Well, my problem is: I cannot introduce any coordinate systems to write the vectors as elements of $\mathbb{R}^2$ and I cannot use calculus to find the minimum of the function $|\vec{v}|(\theta)$. The only things I can use is the law of cosines and the parallelogram rule.
My only attempt was try to write $|\vec{v}|$ as a quadratic function of $\cos \theta$, because then I could find the minimum without calculus: just finding the vertex. However I've failed with this (I've found the norm of $\vec{v}$ as an implicit function of $\theta$), and I didn't find any other way to do it.
My problem is that I get confused to attack problem with just this minimum framework. How can I solve this? I know that this is very basic, so sorry because of that, but I've found this problem in a basic analytic geometry book, tried it out, and as I didn't find a way to solve it I got curious.

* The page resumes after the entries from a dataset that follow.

# Estimates from a network trained on simulations for materials that may not exist (not calculations)

## tetragonal SrMg2MnF8 in I-4, no. 82
ML-r²SCAN+U results
electron band mass: 0.55 mₑ

## trigonal Sr5Nb4O15 in P-3m1, no. 164
ML-r2SCAN meta-GGA results
electron band mass: 1.41 mₑ

## Cs2UBr6 in Fm-3m
ML-r²SCAN+U+rVV10 results
electron band mass: 9.5 mₑ

## monoclinic CuMo3O6(SiO4)2 in P2_1/m, no. 11
ML-r²SCAN+U results
electron band mass: 9.8 mₑ

## monoclinic Ba6Zr2Sn3S13 in P2/m, no. 10
ML-r²SCAN+rVV10 results
electron band mass: 0.58 mₑ

## BaPdTeO6 in P312
ML-r2SCAN meta-GGA results
electron band mass: 2.49 mₑ

## orthorhombic Cu3TaSe2O2 in Cmm2, no. 35
ML-r2SCAN meta-GGA results
electron band mass: 0.72 mₑ

## monoclinic CaTiCr(ClO4)3 in Cc, no. 9
ML-r²SCAN+U results
electron band mass: 9.8 mₑ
Crystal & Space group & Case & Functional & Remark & ε(0/-) − E$_v$ [eV] \\
\hline
MgWN$_2$ & P6$_3$/mmc & Mg vacancy (VMg) & ML-hybrid DFT (HSE06) & further charges may be stable & 0.01 \\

* Bi2Fe3C8O8 (No. 13): ML-r2SCAN+U hole mass 7.4 m_e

Within ML-r2SCAN+rVV10, a-Hf0.77Si0.2Y0.03O1.985 (remark: a learned potential made the glass) is found to have a density of 7.9 g/cm³.
Within ML-r2SCAN+rVV10, a-Ta0.44Ti0.33Sr0.23O1.99 (remark: a learned potential made the glass) is found to have a density of 6.0 g/cm³.
Within ML-r2SCAN+rVV10, amorphous Al47Si44Ga9 oxide (remark: a learned potential made the glass) is found to have a density of 2.8 g/cm³.
Within ML-r2SCAN+rVV10, amorphous Ge21Se19Te60 (remark: a learned potential made the glass) is found to have a density of 5.2 g/cm³.
Within ML-r2SCAN+rVV10, amorphous Zn57Al38In5 oxide (remark: a learned potential made the glass) is found to have a density of 4.6 g/cm³.
a-Si0.88Al0.12OxNy (N/(N+O) = 0.6) was studied in ML-r2SCAN+rVV10 (remark: a learned potential made the glass), where its density equals 2.9 g/cm³.
amorphous Zn50Ag27Si23 oxide was studied in ML-r2SCAN+rVV10 (remark: a learned potential made the glass), where its density equals 5.3 g/cm³.
Within ML-r2SCAN+rVV10, amorphous As22Te12S50Se16 (remark: a learned potential made the glass) is found to have a density of 3.5 g/cm³.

Output of a DFT surrogate for materials that may not exist

Bi(0001)–Sc2Si2O7(110) interface; ML-r2SCAN+rVV10 with HSE06 band edges; Schottky barrier height for electrons: 2.08 eV
Ag2MnCr2S6 in C2/m, no. 12; ML-HSE06; estimated bandgap: 1.25 eV
Al0.5625Ga0.4375As0.6875P0.3125–Ga0.25Al0.75As heterointerface, strained to GaP0.8125Sb0.1875 (001); ML-HSE06 + spin-orbit coupling (remark: this method failed a lab check); Ev(first layer) - Ev(second layer): -0.07 eV
C3H5ClN2O in P2_1/c, no. 14; ML-r2SCAN+rVV10; hole effective mass: 6.5 m₀
Hf3AlC in Cmcm, no. 63; ML-r2SCAN, from the Fermi surface; mean intraband plasma frequency: 4.08 eV
largely disordered HfCu/Al2O3; ML-r2SCAN (remark: a learned potential made the glass; this method failed a lab check); effective workfunction Φ_eff: 3.68 eV
Sc5SbSe4(105) slab in Immm, no. 71; ML-r2SCAN; E_vac − EF: 3.19 eV
Hf2As2O7(010) slab in P-1, no. 2, from the bulk band edges; ML-r2SCAN; IP: 6.63 eV
amorphous Si84In11Se5 oxide; ML-r2SCAN with HSE06's shift (remark: a learned potential made the glass; this method failed a lab check); estimated optical band gap Eg from the Tauc plot: 5.24 eV
Mn2PdZn9 in P-1, no. 2; ML-r2SCAN; Drude plasma energy ħΩ_p: 3.69 eV
Ga2SiSe4 in I222, no. 23; ML-r2SCAN and r2SCAN+rVV10; high-frequency dielectric constant: 7.02
Cu3Be2B3Te8 in P-4, no. 81; ML-r2SCAN+rVV10 (remark: without LO-TO splitting); highest-frequency Γ mode without LO–TO splitting: 602 cm^-1
KTaO3/NaTaO3 on PrScO3(001); an ML model of a dielectric-dependent hybrid + spin-orbit coupling (remark: this method failed a lab check); Ev(first layer) - Ev(second layer): 0.01 eV
amorphous Ni63Co15Y22; ML-r2SCAN (remark: a learned potential made the glass); formation energy E_f: -0.14 eV atom⁻¹
amorphous Sr42Hf37N21 oxynitride with 35% N; ML-r2SCAN+rVV10 (remark: a learned potential made the glass); Young's modulus (Y): 86 GPa
HfNbP in Pnma, no. 62; ML-r2SCAN; bulk modulus B: 191 GPa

Output of a DFT surrogate for known or invented materials (not first-principles results)

1. TaTi3 in Pm-3m, (221) surface: ML-r2SCAN γ_surf 2.16 J/m2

A fitted model's guesses for possibly hypothetical materials (not calculations).

compound & symmetry & method & result \\
\hline
Rb$_{3}$TlNbO$_{3}$F$_{3}$ & I4mm, tetragonal & ML-r²SCAN & r2SCAN electronic dielectric constant 3.17 \\
GeTi$_{3}$O$_{8}$ & P-1, triclinic & ML-HSE & ion-clamped dielectric constant 5.37 \\
Tl$_{2}$Si$_{2}$Mo$_{2}$O$_{11}$ & P3, trigonal & ML-r²SCAN & r2SCAN electronic dielectric constant 3.40 \\
Sr$_{2}$AlTaO$_{6}$ & P4/mmm, tetragonal & ML-r²SCAN & ion-clamped dielectric constant 4.16 \\
Na$_{4}$HgI$_{6}$ & P4/mnc, tetragonal & ML-r2SCAN and r2SCAN+rVV10 & ion-clamped dielectric constant 4.03 \\
NiF$_{2}$ & Fm-3m, cubic & ML-r²SCAN & ion-clamped dielectric constant 2.73 \\
NaSr3SiS3 & I-43m & ML-r²SCAN & ion-clamped dielectric constant 4.91 \\
Sr$_{3}$Hf$_{2}$TiO$_{9}$ & P-3m1, trigonal & ML-HSE & ion-clamped dielectric constant 4.21 \\
Na4PdI6 & P6/mmm, no. 191 & ML-HSE06, on the structure from r2SCAN+rVV10 & HSE06 electronic dielectric constant 4.08 \\
Y$_{2}$MgZrO$_{6}$ & P2$_{1}$/c, monoclinic & ML-r²SCAN & ion-clamped dielectric constant 4.11 \\
NaCaCl$_{3}$ & R-3, rhombohedral & ML-r²SCAN & ion-clamped dielectric constant 2.51 \\
CdI & R-3m, rhombohedral & ML-r²SCAN & r2SCAN electronic dielectric constant 5.04 \\
Ga8Br21Cl3 & Cmcm & ML-r²SCAN & r2SCAN electronic dielectric constant 3.15 \\
Ge$_{3}$Pd$_{7}$O$_{20}$ & Cmmm, orthorhombic & ML-r2SCANh & ion-clamped dielectric constant 8.3 \\
NaCrGeSbO$_{8}$ & P4$_{2}$nm, tetragonal & ML-r²SCAN & r2SCAN electronic dielectric constant 6.09 \\
AgMnFeO$_{4}$ & Pnma, orthorhombic & ML-r2SCAN+U and HSE06 & ion-clamped dielectric constant 6.77 \\
H7C6SNO3 & Pm & ML-HSE & ion-clamped dielectric constant 2.67 \\
Li$_{2}$MgGeO$_{4}$ & Pmn2$_{1}$, orthorhombic & ML-r²SCAN & ion-clamped dielectric constant 2.82 \\
RbEuTaBe2NF10 & C2 & ML-r2SCAN and HSE06 & ion-clamped dielectric constant 2.21 \\
K$_{2}$PdCl$_{4}$ & P4/mmm, tetragonal & ML-HSE & ion-clamped dielectric constant 2.65 \\
TiGeTe6 & C2/m & ML-r2SCAN and r2SCAN+rVV10 & ion-clamped dielectric constant 22.6 \\
MgNb$_{8}$O$_{14}$ & Pbam, orthorhombic & ML-HSE & ion-clamped dielectric constant 8.7 \\
Ga$_{2}$TeSe$_{2}$ & Cc, monoclinic & ML-r²SCAN & r2SCAN electronic dielectric constant 7.81 \\
AgCdGaS$_{3}$ & Cm, monoclinic & ML-r²SCAN & r2SCAN electronic dielectric constant 6.11 \\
According to ML-r2SCAN+U and HSE06, the lanthanum aluminum platinum oxide La$_2$AlPtO$_6$ in P2$_1$, #4 has a static permittivity of 22.5.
# Learned estimates of DFT results for materials that may not exist

amorphous Si42Sr30Al28 oxide
functional: an ML model of a learned potential
density ρ: 3.2 g/cm³

Ta₉S₁₆ (0001) (space group P6₃mc)
functional: ML-r2SCAN+rVV10
WF: 5.5 eV

Li₂SbSe₂F (space group P1̄)
functional: ML-r2SCAN
formation energy: -1.5 eV per atom

Ca2SiO4 (space group Pnma), Li on Ca's site
functional: ML-r2SCAN with HSE06 band edges
remark: further charges may be stable
(0/−1) acceptor level above the valence band: 1.7 eV

KCu7In8S16 (space group P-1)
functional: ML-r2SCAN+rVV10
shear modulus μ: 24 GPa

TiPtPd₆ (112) (space group P4/mmm)
functional: ML-RPBE
ΔE_OH* (RPBE): -0.5 eV

amorphous SiBOxNy (Si:B = 81:19, O:N = 68:32)
functional: ML-r2SCAN+rVV10
remark: a learned potential made the glass
elastic modulus (E): 103 GPa

TiNi4Ga3 (space group R-3m)
functional: ML-r2SCAN
predicted band-gap energy: 0.0 eV

rhombohedral NaYS₂(0001) on tetragonal SnO₂(100)
functional: ML-r2SCAN+rVV10 with HSE06 band edges
valence band offset E_v(NaYS₂) − E_v(SnO₂): 3.1 eV

Fe(110)–LaOBr(001) (matlockite type) interface
functional: ML-r2SCAN+rVV10
remark: this method failed a lab check
work of separation: 0.6 J/m^2

BaCdO₂ (001) (space group P2₁/m)
functional: ML-RPBE
adsorption energy of atomic carbon at the GGA-RPBE level: 4.2 eV

keutschite (AgCu₂AsS₄)
functional: ML-r2SCAN
static relative permittivity: 14

La₂Tb₂Tm₂O₉ (space group P1̄), thulium–oxygen anti-site defect pair, charge: 0
functional: ML-r2SCAN
E_f (close antisite pair): 8.8 eV

Zn₄Cu₃Ge₆AuO₁₈ (space group P1̄), temperature: 300
functional: ML-r2SCAN
isotope-pure κ_ph at T = 300 K, averaged over directions (BTE, r2SCAN): 1.9 W m-1 K-1

Ag(111)–ScPO₄(100) (zircon type) interface
functional: ML-r2SCAN+rVV10
remark: this method failed a lab check
work of separation: 0.5 J/m^2

amorphous Ge90Hf10 oxide
functional: ML-r2SCAN+rVV10
remark: a learned potential made the glass
density ρ: 4.1 g/cm³

ZrCu₂Ir₂Pt₂W (space group I4mm)
functional: ML-r2SCAN
B_0: 248 GPa

Tl(0001)–LiAlO₂(100) (γ-LiAlO2 type) interface
functional: ML-r2SCAN+rVV10
remark: this method failed a lab check
work of separation: 0.4 J/m^2

amorphous Si₀.₇₁As₀.₁Sb₀.₀₇Se₀.₁₂
functional: an ML model of a learned potential
density ρ: 3.8 g/cm³

amorphous Al₀.₄₄Hf₀.₂₄Ge₀.₁₇Sc₀.₁₅O₁.₇₀₅
functional: ML-r2SCAN
remark: a learned potential made the glass
dielectric constant κ (static): 12

Ti₂BeB₃ (202̄1) (space group P6/mmm)
functional: ML-r2SCAN
WF: 4.3 eV

ClSbS₂ (011) (space group Iba2)
functional: ML-r2SCAN+rVV10
surface energy γ: 0.2 J/m^2

LaCuSi₂ (100) (space group Cmcm)
functional: ML-r2SCAN
WF: 3.8 eV

GeRe2O6 (space group P-31m), at 300 K
functional: ML-r2SCAN
lattice thermal conductivity without isotope scattering: 40 W m-1 K-1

{"compound": "Ba₂La₃Se₆", "space_group": "C2/m", "method": "ML-r2SCAN+rVV10", "estimated energy band gap [eV]": 0.00}
{"compound": "Cu₂MgO₄", "space_group": "I4₁/a", "method": "ML-r2SCAN+U", "estimated energy band gap [eV]": 0.99}
{"compound": "IrMn₆Ru", "space_group": "P4/m", "method": "ML-r2SCAN", "estimated energy band gap [eV]": 0.00}
{"compound": "LaRuSn", "space_group": "Pnma", "method": "ML-r2SCAN", "estimated energy band gap [eV]": 0.00}
{"compound": "BiF₆NS", "space_group": "R3", "method": "ML-r2SCAN+rVV10", "estimated energy band gap [eV]": 4.16}
{"compound": "Na5B3(PO4)4", "space_group": "C2/c", "method": "ML-r2SCAN+U", "estimated energy band gap [eV]": 6.09}
{"compound": "Al₄BeN₈ZnZr₂", "space_group": "R3", "method": "ML-r2SCAN", "estimated energy band gap [eV]": 3.15}
{"compound": "Hg₃Se₄TeZn₂", "space_group": "Imm2", "method": "ML-r2SCAN+rVV10", "estimated energy band gap [eV]": 0.00}
{"compound": "As₂B₇K₁₈Sb₉", "space_group": "P-1", "method": "ML-r2SCAN+rVV10", "estimated energy band gap [eV]": 1.49}
{"compound": "AsSe₆Y₃", "space_group": "Cmc2₁", "method": "ML-r2SCAN+rVV10", "estimated energy band gap [eV]": 1.30}
{"compound": "BaO₆PaScSr", "space_group": "F-43m", "method": "ML-r2SCAN", "estimated energy band gap [eV]": 3.72}
{"compound": "FIrSe", "space_group": "R-3", "method": "ML-r2SCAN+rVV10", "estimated energy band gap [eV]": 1.22}
{"compound": "PuZn3As3", "space_group": "R-3", "method": "ML-r2SCAN", "estimated energy band gap [eV]": 0.15}
{"compound": "PdPt₁₄Zn", "space_group": "Amm2", "method": "ML-r2SCAN", "estimated energy band gap [eV]": 0.00}
{"compound": "Zr2AgMn3", "space_group": "Fmmm", "method": "ML-r2SCAN", "estimated energy band gap [eV]": 0.00}
{"compound": "BF₁₅GeLu₂S", "space_group": "Cmce", "method": "ML-r2SCAN", "estimated energy band gap [eV]": 3.98}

# ML estimates for possibly hypothetical materials

an ML model of the study of adsorption in HSE06 (starting from r2SCAN's structures) gives the (101) Mn$_{2}$FePt$_{5}$ surface [P4/mmm] an energy of sulfur adsorption with the Heyd–Scuseria–Ernzerhof (HSE06) functional of -1.7 eV.

ML-r²SCAN gives monoclinic TbNbO$_{4}$ (remark: without LO-TO splitting) a maximum zone-center phonon frequency (no LO-TO splitting) of 806 1/cm.

ML-r²SCAN predicts that SrScPuO$_{6}$ [P-31c] has an E$_{form}$ of -3.1 eV atom⁻¹.

ML-r²SCAN predicts that the (20-1) Ca$_{2}$Zr$_{3}$O$_{8}$ surface [C2/m] has a surface energy per unit area of 1.0 J m⁻².

ML-r²SCAN predicts that AgPSe [Cmc2$_{1}$] has a B$_{0}$ of 53 GPa.

ML-r2SCAN+rVV10 gives amorphous Sr84Nb16 oxide (remark: a learned potential made the glass) a density ρ of 4.5 g/cm^3.

ML-HSE06 predicts that Sr$_{4}$Y$_{3}$Ta$_{4}$WO$_{21}$ [C2/c] has an ε$_{∞}$ of 4.1.

ML-r2SCAN with HSE06 band edges gives Ni on the Ag site in Ag$_{2}$In$_{2}$Se$_{3}$S [C2] (remark: further charges may be stable) a (0/-) defect level above the top of the valence band of 1.5 eV.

formula, symmetry, theory, average speed of sound [km s⁻¹]
ZnBi3TeS8, C2/m, ML-r²SCAN, 1.74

Q: What does ML-r2SCAN+rVV10 with HSE06 band edges give for an orthorhombic Rb2S3(010)/orthorhombic LiB3O5(210) stack?
A: The valence band offset of the film with respect to the substrate is 3.92 eV.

## MoWSe2S2 (R3)
ML-r2SCAN+rVV10 results
vibrational free energy (100 K): 42.5 meV/atom

## Mg2In2Te5 (P-3m1)
ML-r2SCAN+rVV10 results
vibrational free energy (100 K): 12.8 meV/atom

## TiSi (Cmcm)
ML-r²SCAN results
vibrational free energy (100 K): 54.1 meV/atom

## Tl2MnSnTe4 (I-42m)
ML-r2SCAN+rVV10 results
vibrational free energy (100 K): 2.3 meV/atom

## Ra4Mg2In2O9 (Fmmm)
ML-r²SCAN results
vibrational free energy (100 K): 44.3 meV/atom

## RhV3Se6 (P-1)
ML-r²SCAN results
vibrational free energy (100 K): 27.4 meV/atom

## Na3Y3PaS8 (R-3m)
ML-r²SCAN results
vibrational free energy (100 K): 29.8 meV/atom

## BaPdS2 (P-421m)
ML-r2SCAN+rVV10 results
vibrational free energy (100 K): 26.2 meV/atom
ML-r²SCAN gives TbTa3Ga7 [Pnma] a lowest plasmon excitation energy of 17 eV.
ML-r²SCAN predicts that AsOsSnVY [P6̄2m] has a lowest plasmon excitation energy of 17 eV.
ML-r²SCAN gives InPdTi [P6̄2c] a lowest plasmon excitation energy of 12 eV.
ML-r²SCAN predicts that CaHf₄Os₆Y [P4/mmm] has a lowest plasmon excitation energy of 14 eV.
ML-r²SCAN predicts that Rh₂SnV [P4/mmm] has a lowest plasmon excitation energy of 15 eV.
ML-r²SCAN predicts that Cu₆RhTm₂ [Pbam] has a lowest plasmon excitation energy of 12 eV.
ML-r²SCAN predicts that WV2Mn3 [P4/mmm] has a lowest plasmon excitation energy of 17 eV.
ML-r²SCAN gives Sc5In2Ag5 [Pbam] a lowest plasmon excitation energy of 12 eV.
ML-r²SCAN gives Bi₂FeTa₂ [Immm] a lowest plasmon excitation energy of 17 eV.
ML-r²SCAN predicts that CuIrZr [Pnma] has a lowest plasmon excitation energy of 15 eV.
ML-r²SCAN gives Cu₅Rh₃Si₂Sn₂ [Pmm2] a lowest plasmon excitation energy of 17 eV.
ML-r2SCAN+rVV10 predicts that BaTc3S3 [P63/m] has a lowest plasmon excitation energy of 2 eV.
ML-r2SCAN+rVV10 gives AsLa₆P₅ [C2/m] a lowest plasmon excitation energy of 9 eV.
ML-r²SCAN predicts that Fe₄GaZn₅ [C2/m] has a lowest plasmon excitation energy of 15 eV.
ML-r²SCAN predicts that Sb₂Si₁₀Y₁₅Zn₃ [Pnma] has a lowest plasmon excitation energy of 15 eV.
ML-r²SCAN predicts that BaLi₂Sn₇Ta₆Tm [P6̄] has a lowest plasmon excitation energy of 15 eV.
ML-r²SCAN gives Y6Au5Sn [Cmmm] a lowest plasmon excitation energy of 12 eV.
ML-r²SCAN predicts that As₂PdTi₆ [P6̄2m] has a lowest plasmon excitation energy of 18 eV.
ML-r²SCAN gives Al₅Cu₂Rh₅V₅Zn₃ [R3̄m] a lowest plasmon excitation energy of 18 eV.
ML-r²SCAN gives Ga₁₆Rh₇Y₆ [Fm3̄m] a lowest plasmon excitation energy of 15 eV.
ML-r²SCAN predicts that ScIn5Si [P4/mmm] has a lowest plasmon excitation energy of 12 eV.
ML-r²SCAN predicts that TaCoAuZn [F-43m] has a lowest plasmon excitation energy of 15 eV.
ML-r2SCAN+rVV10 predicts that As₃Bi₈Na₃Ni₄Sr₄ [I4mm] has a lowest plasmon excitation energy of 13 eV.
ML-r2SCAN+rVV10 predicts that Nb₂O₄PtSe₂ [C2/m] has a lowest plasmon excitation energy of 11 eV.
ML-r²SCAN gives Rh₄YZn₈ [P6̄m2] a lowest plasmon excitation energy of 13 eV.
ML-r²SCAN predicts that Al₇La₃Pt₄ [C2/m] has a lowest plasmon excitation energy of 14 eV.
ML-r²SCAN gives AgBa₆Pd₂ [C2/m] a lowest plasmon excitation energy of 6 eV.
ML-r²SCAN predicts that Nb₅Rh₆Sn [Cmmm] has a lowest plasmon excitation energy of 14 eV.
ML-r²SCAN gives MoTa₃Zn₈ [P3m1] a lowest plasmon excitation energy of 17 eV.
ML-r²SCAN gives MgTi₄Zr₅ [P4/mmm] a lowest plasmon excitation energy of 15 eV.
ML-r²SCAN gives Ag₅Mo₆Nb₆S₁₆Se₆ [P1̄] a lowest plasmon excitation energy of 20 eV.
ML-r²SCAN predicts that Re2OsIr [Pmm2] has a lowest plasmon excitation energy of 14 eV.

# Predictions of a model fitted to DFT for possibly hypothetical materials (not calculations)

| crystal | space group | method | static relative permittivity |
|---|---|---|---|
| Nd3NiAlO7 | P-1 | ML-r2SCAN and HSE06 | 18.4 |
| crystal | space group | system | method | remark | result |
|---|---|---|---|---|---|
| N-terminated diamond(001) contacted by HfSi₂ | - | - | ML-DFT-r2SCAN | - | interfacial energy per unit area (γ_int) 1.72 J/m^2 |
| Ag₂AlBSe₄ | I4̄, tetragonal | Be atom occupying a B lattice site (BeB) | ML-r2SCAN with HSE06 band edges | further charges may be stable | (0/−) charge transition level above the VBM 0.15 eV |
| PrOBr | P4/nmm | S on Br's site, in the growth that favours it most | ML-r2SCAN+rVV10 with HSE06 band edges | further charges may be stable | formation energy with the Fermi level at midgap 0.39 eV |
| ZrNbC₂ (0001) | R3̄m, rhombohedral | - | ML-DFT-r2SCAN | - | vacuum work function 2.98 eV |
| rhombohedral Sb₂Te₂Se(0001) with an orthorhombic Rb₂ZnCl₄(001) overlayer | - | - | ML-r2SCAN+rVV10 with HSE06 band edges | - | VBO (Rb₂ZnCl₄ − Sb₂Te₂Se) -2.70 eV |
| Ca₂In₂O₅ (100) | Pnma, orthorhombic | - | ML-r2SCAN+rVV10 | - | ionization potential (IP) 5.66 eV |
| YAlCO | R-3m | - | ML-DFT-r2SCAN | - | r2SCAN-calculated ε_inf 7.17 |
| GeC₆As₂H₁₈F₄ | P2₁/c, monoclinic | - | ML-DFT-r2SCAN | - | r2SCAN-calculated ε_inf 2.50 |
| AlGaAs (Al content 87.5%)/AlAsP (P content 25%) interface on Si₀.₃₁₂₅Ge₀.₆₈₇₅(001) | - | - | ML-HSE06+SOC | this method failed a lab check | VBO (Al₀.₈₇₅Ga₀.₁₂₅As − AlAs₀.₇₅P₀.₂₅) 0.21 eV |
| CaMoO4 | I41/a | Br on O's site | ML-DFT-HSE06 | further charges may be stable | (+/0) charge transition level above the VBM 3.25 eV |
| Ta2CrB2 | P4/mbm | neutral Cr vacancy, Cr-rich | ML-DFT-r2SCAN | - | formation energy 2.49 eV |
| AgPd2Te6 | R-3 | (10-14) surface | ML-RPBE | - | ΔE_S (RPBE) 0.50 eV |
| HgInSI | P3m1 | - | ML-DFT-HSE06 | - | high-frequency dielectric constant ε_∞ 6.21 |
| Ba₁₆YNi₇O₃₂ | P4/mmm, tetragonal | - | ML-DFT-r2SCAN | - | G 47.0 GPa |
| amorphous Ge17Se27Te56 | - | - | ML-r2SCAN+rVV10 | a learned potential made the glass | Young's modulus (Y) 17.3 GPa |
| Si₄Te₃Se₄ | P1̄, triclinic | - | ML-r2SCAN+rVV10 | - | formation energy per atom -0.26 eV/atom |
| Y₆Ga₄CuPt | P4/mmm, tetragonal | - | ML-DFT-r2SCAN | - | G 35.9 GPa |
| La₃Al₂Zn₃ | Immm, orthorhombic | - | ML-DFT-r2SCAN | - | G 29.7 GPa |
| TcCo3Si4 | R3 | - | ML-DFT-r2SCAN | - | formation energy per atom -0.45 eV/atom |
| Sn2Ge9Si4 | C2221 | - | ML-DFT-HSE06 | - | high-frequency dielectric constant ε_∞ 16.0 |
| melt-quenched amorphous B₁₇.₈Si₁₀.₈Ge₅.₄Na₄.₆O₆₁.₄ | - | - | ML-r2SCAN+rVV10 | a learned potential made the glass | energy of formation ΔE_f -2.51 eV/atom |
| ZnIn₂SnN₄ (001) | I4̄2m, tetragonal | - | ML-DFT-r2SCAN | - | ΔE_H₂O* (r2SCAN) -1.03 eV |
| CdSb₂ | I4₁22, tetragonal | Na at an interstitial site (Naᵢ) | an ML model of the study of a defect (r2SCAN+rVV10, against HSE06's band edges) | further charges may be stable | ΔE_f of the defect at midgap under optimal growth conditions for its formation 0.16 eV |
| Mg₈Mn₂CdSeO₁₀ | P2₁2₁2₁, orthorhombic | - | ML-DFT-r2SCAN | - | effective hole mass 3.00 m_e |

According to ML-r2SCANh, a neutral missing Te atom in InScTe3 [Cmc21, orthorhombic] (Te-rich) has a formation energy of 1.66 eV.

At the ML-r2SCAN with HSE06 band edges level, a Ca-on-La substitution in KLaMo2O8 [P-3m1, trigonal] (remark: further charges may be stable) shows a transition level ε(1−/0) measured from the VBM of 1.50 eV.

# Machine-learning estimates for possibly hypothetical materials

Within ML-r2SCAN meta-GGA, a (0001)-oriented surface of manganese monoxide (MnO) (P63/mmc, No. 194) (from the bulk band edges) is found to have an IP of 4.76 eV.

The (001) surface of Ta7CuAs6Pd6C (I-4m2) was studied in ML-r2SCAN meta-GGA, where its WF equals 4.43 eV.

Within ML-r2SCAN+rVV10, SrNiSnS5 (C2/m, No. 12) is found to have an electron effective mass of 1.12 m₀.

Within ML-r2SCAN meta-GGA, Ni2Rh3Au (P21, No. 4) is found to have a formation enthalpy of 0.09 eV per atom.

Within ML-r2SCAN+rVV10 with HSE06 band edges, Na2Te(111) [Fm-3m] deposited on CaIn2P2(0001) [P63/mmc] is found to have a VBO (film relative to the substrate) of -1.92 eV.

Within ML-r2SCAN+rVV10 with HSE06 band edges, a Nb-on-Mo substitution (Nb_Mo) in molybdenum diselenide (MoSe2) (P63/mmc, No. 194) (remark: further charges may be stable) is found to have a (0/-) thermodynamic transition level above the valence band edge of 0.10 eV.

Within ML-r2SCAN with HSE06's shift, Si0.89Al0.05B0.06O1.945 glass (remark: a learned potential made the glass; this method failed a lab check) is found to have an estimated optical band gap (Tauc) of 7.86 eV.

strontium magnesium fluoride (SrMgF4) (P4/nbm, No. 125) was studied in ML-r2SCAN meta-GGA, where its mh* equals 7.3 m₀.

Estimates, from a fitted model

# ML-estimated highest Γ-point phonon frequency [wavenumbers]; ML-estimated bulk modulus [gigapascals]; ML-estimated formation enthalpy [eV/atom]
KN = 1409 21.1 -0.13
Na6NiSi2O8 = 979 64 -2.36
Mg0.63Fe2.37O4 = 687 190 -1.96
Rb2CaF4 = 345 37.7 -3.49
Ca3Al5N7 = 807 142 -1.48
Ba2CaNbO6 = 792 123 -3.25
Te5Sb2Si2 (Fm-3m) = 350 34.3 -0.18
Cd(ClO3)2 = 1060 21.0 -0.38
CaAg2TiF8 in P2/m; ML-rev-vdW-DF2; formation enthalpy: -2.79 eV/atom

Learned estimates of DFT results for real and hypothetical materials.

[ML-r2SCAN+rVV10] P (space group R-3m), dilute Ti solute: heat of solution from its element = -0.7 eV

Li3 Ni1 S8 (R$\bar{3}$, No. 148) was studied in ML-r²SCAN+rVV10, where its least unscreened plasma energy over polarisations equals 1.89 eV.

Q: What does ML-r2SCAN give for VRhPd [Cmc21]?
A: The Young's modulus is 207 GPa.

Thanks in advance for your help, and sorry again for such a basic question.
You can do it directly with the law of cosines by completing the square. For short-hand I will just write $r$ for $|\vec{r}|$, etc., and $\phi$ for the angle between $\vec{r}$ and $\vec{u}$. $$ \begin{align} v^2 &=r^2+u^2-2ru\cos\phi \\ &=r^2+(u-r\cos\phi)^2-r^2\cos^2\phi \\ &\ge r^2(1-\cos^2\phi) = r^2\sin^2\phi \end{align} $$ with equality when $u=r\cos\phi$, i.e. when $r^2=u^2+v^2$.